Subscribe

Politics

The Wall Street Journal has disclosed that Lloyd Blankfein was present at the meetings with Tim Geithner and Hank Paulson when the decision was made to bail out AIG, which had sold credit default swaps to Goldman Sachs on which AIG was unable to make good.  Goldman’s stock had plummeted to 35, wiping out vast amounts of wealth amongst the Goldman Sachs top echelons, including Blankfein.  Goldman Sachs stock is now about 135, nowhere near its peak value, but at least not as bad as it might have been.

Paulson, who was Secretary of the Treasury at the time, had been CEO of Goldman Sachs, the position currently held by Blankfein. Geithner was head of the New York Fed when the AIG bailout was adopted. He is now Secretary of the Treasury.
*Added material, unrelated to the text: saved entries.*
First-principles data

Crystal & Symmetry & System & Theory & Remark & Result & expt. \\
\hline
MnCoSSe & - & sheet & GGA-PBEsol & - & mean distance to the nearest neighbour 2.183 Å; height between the outermost atoms 2.594 Å; lattice constant a 3.587 Å; lattice constant b 3.609 Å; mean distance from the Co site to its 8 nearest neighbours 2.382 Å & - \\
ScAg2Cd & Fm-3m, No. 225 & - & PET-OMAD-S (machine-learned potential) & - & volume 18.4 Å³/atom & - \\
ordered Sn0.5Ge0.4Si0.1 & Cm, No. 8 & uniaxial strain ∥ [010]: +1% & revTPSS & - & volume 28.5 Å³/atom & - \\
Al2NP & P3m1, No. 156 & external pressure of 3 GPa & PET-OMAD-S (machine-learned potential) & - & volume 14.6 Å³/atom & - \\
Sb2Se2Te & - & sheet & GGA-PBEsol & - & mean in-plane Young's modulus of the sheet 60.71 N/m & - \\
ThNi2 & Fd-3m, No. 227 & - & SevenNet-0 (machine-learned potential) & - & bulk modulus 126 GPa & - \\
PbHg4S5 & Imm2, No. 44 & (100) in-plane biaxial strain of +2%, no out-of-plane cell relaxation & GGA-PBE & - & mean distance to the nearest neighbour 2.649 Å; shortest distance from S to its first shell of neighbours 2.610 Å; longest distance from S to its first shell of neighbours 2.957 Å & - \\
Y3TiN4 & Pm-3m, No. 221 & - & SevenNet-l3i5 (machine-learned potential) & without LO-TO splitting & highest zone-center phonon 465 cm-1 & - \\
willemite-II Si3N4 & - & external pressure of 16 GPa & PW91 & - & calculated band gap 4.18 eV & Si3N4 (amorphous) at ambient pressure: band gap = 5.0 eV (stoichiometric) \\
KLi3H8N4 & I-4, No. 82 & - & PET-OMAD-S (machine-learned potential) & - & elastic constant C44 1.49 GPa; Poisson's ratio (Hill average) 0.339 & - \\
NaLiFe2F6 & Amm2 & +1% uniaxial strain along [100] & GGA-PBEsol & - & lattice constant a 7.474 Å; lattice constant b 2.825 Å; lattice constant c 10.14 Å; density 3.964 g/cm³; mean distance to the nearest neighbour 2.075 Å; shortest distance from F to its first shell of neighbours 2.028 Å & - \\
In4TeSeS2 & P3m1, No. 156 & - & DFT-LDA & doubtful: the gap is so narrow that the bands may be crossed or inverted & calculated band gap 0.09 eV & - \\
CoPtNi2Al4 & I4/mmm & -1% biaxial strain in the (001) plane & GGA-PBE & - & magnetic moment 0.12 μB/atom & - \\
HfTi3O8 & Immm & +3.6% biaxial strain in the (001) plane, other dimensions held & GGA-PBE & - & hole mass (harmonic mean over directions) 2.613 m_e; energy relative to the unstrained cell 47.78 meV/atom; mean in-plane stress, positive in tension 17.78 GPa & - \\
ordered WSe1.5Te0.5 & P3m1, No. 156 & uniaxial strain ∥ [11-20]: -2% & rev-vdW-DF2 & - & mean transverse strain 0.357 % & - \\
IrAu & Pm-3m, No. 221 & - & GGA-PBEsol & - & volume 15.7 Å³/atom & - \\
CdTe5 & Pmna, No. 53 & uniaxial strain ∥ [010]: +0.5% & PBE+D3(BJ) & - & longest distance from Cd to its first shell of neighbours 3.075 Å; mean transverse strain -0.160 % & - \\
ZrTa3Si4 & Pmm2, No. 25 & - & PET-OMat-S (machine-learned potential) & - & volume 16.7 Å³/atom & - \\
LuSc3Ga2Al2O12 & R3, No. 146 & uniaxial strain ∥ [0001]: +1.2% & GGA-PBEsol & doubtful: it includes the strain energy of another functional's geometry & energy relative to the unstrained cell 3.428 meV/atom & - \\
PbHfO3 & I4/m, No. 87 & - & PBEsol+U & - & electron effective mass 0.39 m_e & - \\
TlBiSSe & P4/mmm & - & SevenNet-l3i5 (machine-learned potential) & without LO-TO splitting & highest zone-center phonon 138 cm-1 & - \\
W3Mo5N8 & Cm & - & r2SCAN meta-GGA & - & density of states within about 0.4 eV of the Fermi level 0.348 states/eV per atom & - \\
Na2AuAlCl6 & P4/mmm, No. 123 & - & GGA-PBE & doubtful & density of states within about 0.2 eV of the Fermi level 0.061 states/eV per atom & - \\
ordered Hf0.6Zr0.4O2 & I4/mmm, No. 139 & (001) biaxial strain, ε = -1.5% & r2SCAN meta-GGA & - & strain normal to the (001) plane 0.565 % & - \\
TaNb2CN2 & Cm & - & SevenNet-l3i5 (machine-learned potential) & - & shear modulus (Hill average) 157.6 GPa; Young's modulus (Hill average) 401.1 GPa; Poisson's ratio (Hill average) 0.272; longitudinal speed of sound in a polycrystal 7.094 km/s; transverse speed of sound in a polycrystal 3.967 km/s; elastic Debye temperature 586.9 K & - \\
TiRuO4 & P21/c & +3% biaxial strain in the (010) plane & GGA-PBE & - & longest distance from O to its first shell of neighbours 2.125 Å; strain normal to the (010) plane -2.662 % & - \\
TiNb3O8 & Immm & -1% biaxial strain in the (001) plane & r2SCAN meta-GGA & - & density of states within about 0.4 eV of the Fermi level 0.316 states/eV per atom; energy relative to the unstrained cell 4.496 meV/atom; mean in-plane stress, positive in tension -6.156 GPa & - \\
IrCoNiAl3 & P3m1, No. 156 & - & GGA-PBEsol & - & density of states within about 0.2 eV of the Fermi level 0.644 states/eV per atom; spin polarisation near the Fermi level -8.04 %; largest spin moment on one atom 0.351 μB & - \\
TiHfSi & P6_3/mmc, No. 194 & - & GGA-PBEsol & - & formation energy -0.63 eV/atom & - \\
Na3Bi2 & C2/c, No. 15 & - & r2SCAN meta-GGA & doubtful: it includes the strain energy of another functional's geometry & formation energy -0.42 eV/atom & - \\
HgZnS2 & P3m1 & P3m1 order with 12% unlike pairs & Stillinger-Weber (force field) & - & energy relative to the P3m1 order with 25% unlike pairs 0.216 meV/atom & - \\
MnFePtNi & Pmmm, No. 47 & - & MACE-MPA-0 (machine-learned potential) & - & shear modulus (Hill average) 89.67 GPa; Young's modulus (Hill average) 231.2 GPa; Poisson's ratio (Hill average) 0.289; longitudinal speed of sound in a polycrystal 5.119 km/s; transverse speed of sound in a polycrystal 2.787 km/s; elastic Debye temperature 392.6 K & - \\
Simulation summary

compound  space group  functional  remark  result
MgFeGe2O6  P21/c, No. 14  r2SCAN+U  -  ⟨V_Bader⟩(Mg) 4.8 Å3; ⟨V_Bader⟩(Fe) 9.4 Å3; ⟨V_Bader⟩(Ge) 7.9 Å3; ⟨V_Bader⟩(O) 14.3 Å3
CoNi2  C2/m, No. 12  r2SCAN+SOC  -  MAE per unit volume 0.21 MJ/m³; anisotropy energy E_ani 0.014 meV per magnetic atom; μ₀H_a 0.44 T; magnetic hardness parameter κ 0.43; theoretical (BH)_max 264 kJ/m³; total spin magnetisation (μ₀M_spin) 1.20 T
SrPTe3  P21/c, No. 14  r2SCAN+rVV10  -  electron effective mass m* 0.74 m₀
Ca2Pt2Si  C2/c, No. 15  r2SCAN meta-GGA  -  elastic stiffness constant C44 30.8 GPa; elastic stiffness constant C55 49.8 GPa; elastic stiffness constant C66 56.5 GPa; elastic stiffness constant C15 -13.3 GPa; elastic stiffness constant C25 2.4 GPa; elastic stiffness constant C35 -20.8 GPa
Sr2EuI6  C2/m  r2SCAN+rVV10  -  in-plane effective electron mass m*_e,∥ 0.56 m₀; m_e* (DOS) 0.58 m₀; electron effective density of states (Nc) at 300 K 1.1e+19 cm⁻³; separation between the lowest conduction band and the next one of the same spin 0.39 eV; energy offset to the CBM of the other spin channel 0.26 eV; hole effective mass m_h* 41 m₀
KCaCuCl4  P21/m, No. 11  r2SCAN+rVV10  -  closest Cu–Cl contact distance 2.25 Å; closest Ca–Cl contact distance 2.70 Å; closest K–Cl contact distance 2.98 Å
NaHgReO4  Cmcm, No. 63  r2SCAN+rVV10  -  ⟨V_Bader⟩(Na) 8.8 Å3; ⟨V_Bader⟩(Hg) 41.4 Å3; ⟨V_Bader⟩(Re) 11.7 Å3; ⟨V_Bader⟩(O) 18.2 Å3
NiRh2Pt6  C2/m, No. 12  r2SCAN meta-GGA  -  ⟨V_Bader⟩(Ni) 10.0 Å3; ⟨V_Bader⟩(Rh) 13.5 Å3; ⟨V_Bader⟩(Pt) 15.7 Å3
NiCu5Zn6  Immm, No. 71  r2SCAN meta-GGA  -  cell volume per atom 12.3 Å3/atom
LiY2Te3  Immm  r2SCAN+rVV10  -  electronic density of states at the Fermi level N(E_F) 0.34 per eV per atom
ZrNiAuAl  P63mc, No. 186  r2SCAN meta-GGA  metallic, and in good metals electrons carry most of the heat  bulk modulus divided by modulus of rigidity 2.25; longitudinal sound velocity 5.14 km/s; transverse sound velocity 2.71 km/s; mean sound velocity v_m 3.03 km/s; Θ_D 355 K; κ_min 0.91 W m-1 K-1
La3Y2Bi3  P63/mcm, No. 193  r2SCAN+rVV10  -  G 29.0 GPa; E-modulus 73.6 GPa; Poisson's ratio 0.27; ρ_calc 7.90 g cm⁻³; incompressibility K 53.4 GPa; universal elastic anisotropy index 0.40
Cs2KAlBi2  Ibam, No. 72  r2SCAN shifted to the HSE06 gap+SOC  -  RI (long-wavelength limit) 2.97; optical permittivity ε_opt 8.82; n(589 nm) 3.31; birefringence in the long-wavelength limit 0.273; optical birefringence at 589 nm 0.614; optical absorption edge at 1 μm⁻¹ (direct transitions only) 0.88 eV
CaScMg6  P-6m2  r2SCAN meta-GGA  -  ΔH_f -0.02 eV per atom
Ba3OsN3  P63/m  r2SCAN meta-GGA  -  ⟨V_Bader⟩(Ba) 28.9 Å3; ⟨V_Bader⟩(Os) 21.9 Å3; ⟨V_Bader⟩(N) 16.9 Å3
La2PdZn4Ge3  P-4m2  r2SCAN meta-GGA  -  electron occupation of the 3d subshell per zinc atom 9.9; Zn 3d-band center vs. E_F (occupied states) -7.78 eV; electron occupation of the 4s subshell per germanium atom 1.5; Ge 4s-band center vs. E_F (occupied states) -9.04 eV; electron occupation of the 4p subshell per germanium atom 3.6; Ge 4p-band center vs. E_F (occupied states) -3.13 eV
Y2ZnSi2  P4/mbm, No. 127  r2SCAN meta-GGA  -  CIELAB lightness L* 75; colour parameter a* -3; yellowness (b*) -3; CIELAB chroma C* 4
Rb2Ti2O5  C2/m  r2SCAN meta-GGA  -  hull distance 0.0 meV atom⁻¹; E_coh 5.69 eV per atom; ρ_calc 3.85 g cm⁻³
Ca2CeNbO6  Pc  r2SCAN+U  -  Ce local moment 0.94 μ_B
CmBr2F  R3m  r2SCAN+rVV10  -  bulk elastic modulus 32 GPa
V3S4  P63/m, No. 176  r2SCAN meta-GGA  -  Drude plasma frequency 0.22 eV; r.m.s. Fermi speed 0.72 ×10⁵ m/s; ρλ 796 ×10⁻¹⁶ Ω m²; ω_p,min 0.20 eV; ω_p,max 0.25 eV; ρ × λ (best axis) 647 ×10⁻¹⁶ Ω m²
SmCo2P2  I4/mmm  r2SCAN meta-GGA  -  volume-specific absorption cross-section σ_abs/V of a small sphere in H₂O (400–700 nm) 16 μm²/μm³; volume-specific absorption cross-section σ_abs/V of a small sphere in H₂O (700–1350 nm) 5.2 μm²/μm³
La2In5Bi5  C2/m, No. 12  r2SCAN+rVV10  -  ⟨V_Bader⟩(La) 24.8 Å3; ⟨V_Bader⟩(In) 27.1 Å3; ⟨V_Bader⟩(Bi) 35.9 Å3
TaCrGe  Pnma  r2SCAN meta-GGA  -  closest Cr–Ge contact distance 2.47 Å; closest Ta–Ge contact distance 2.65 Å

Grilling Geithner, the House banking committee members failed to bring up Blankfein’s presence at that fateful meeting, either out of ignorance or out of deference to the man who is at the center of the everything and who is a major contributor to the Democratic Party.

Blankfein made over $60 million in 2008, chicken feed compared to the top hedge fund managers who reaped billions — on which they pay a ridiculous low rate of taxes, thanks to Senator Chuck Schumer of New York. But, with the exception of George Soros, also a major backer of the Democrats and liberal causes, most of the hedge fund managers, prefer, like Mafia dons, to remain in the shadows because the more exposure they get, the louder the outcry will be when the fracas over the AIG bonuses is over. Those bonuses amount to about $165 million, a paltry amount that the hedge funds manage get away with.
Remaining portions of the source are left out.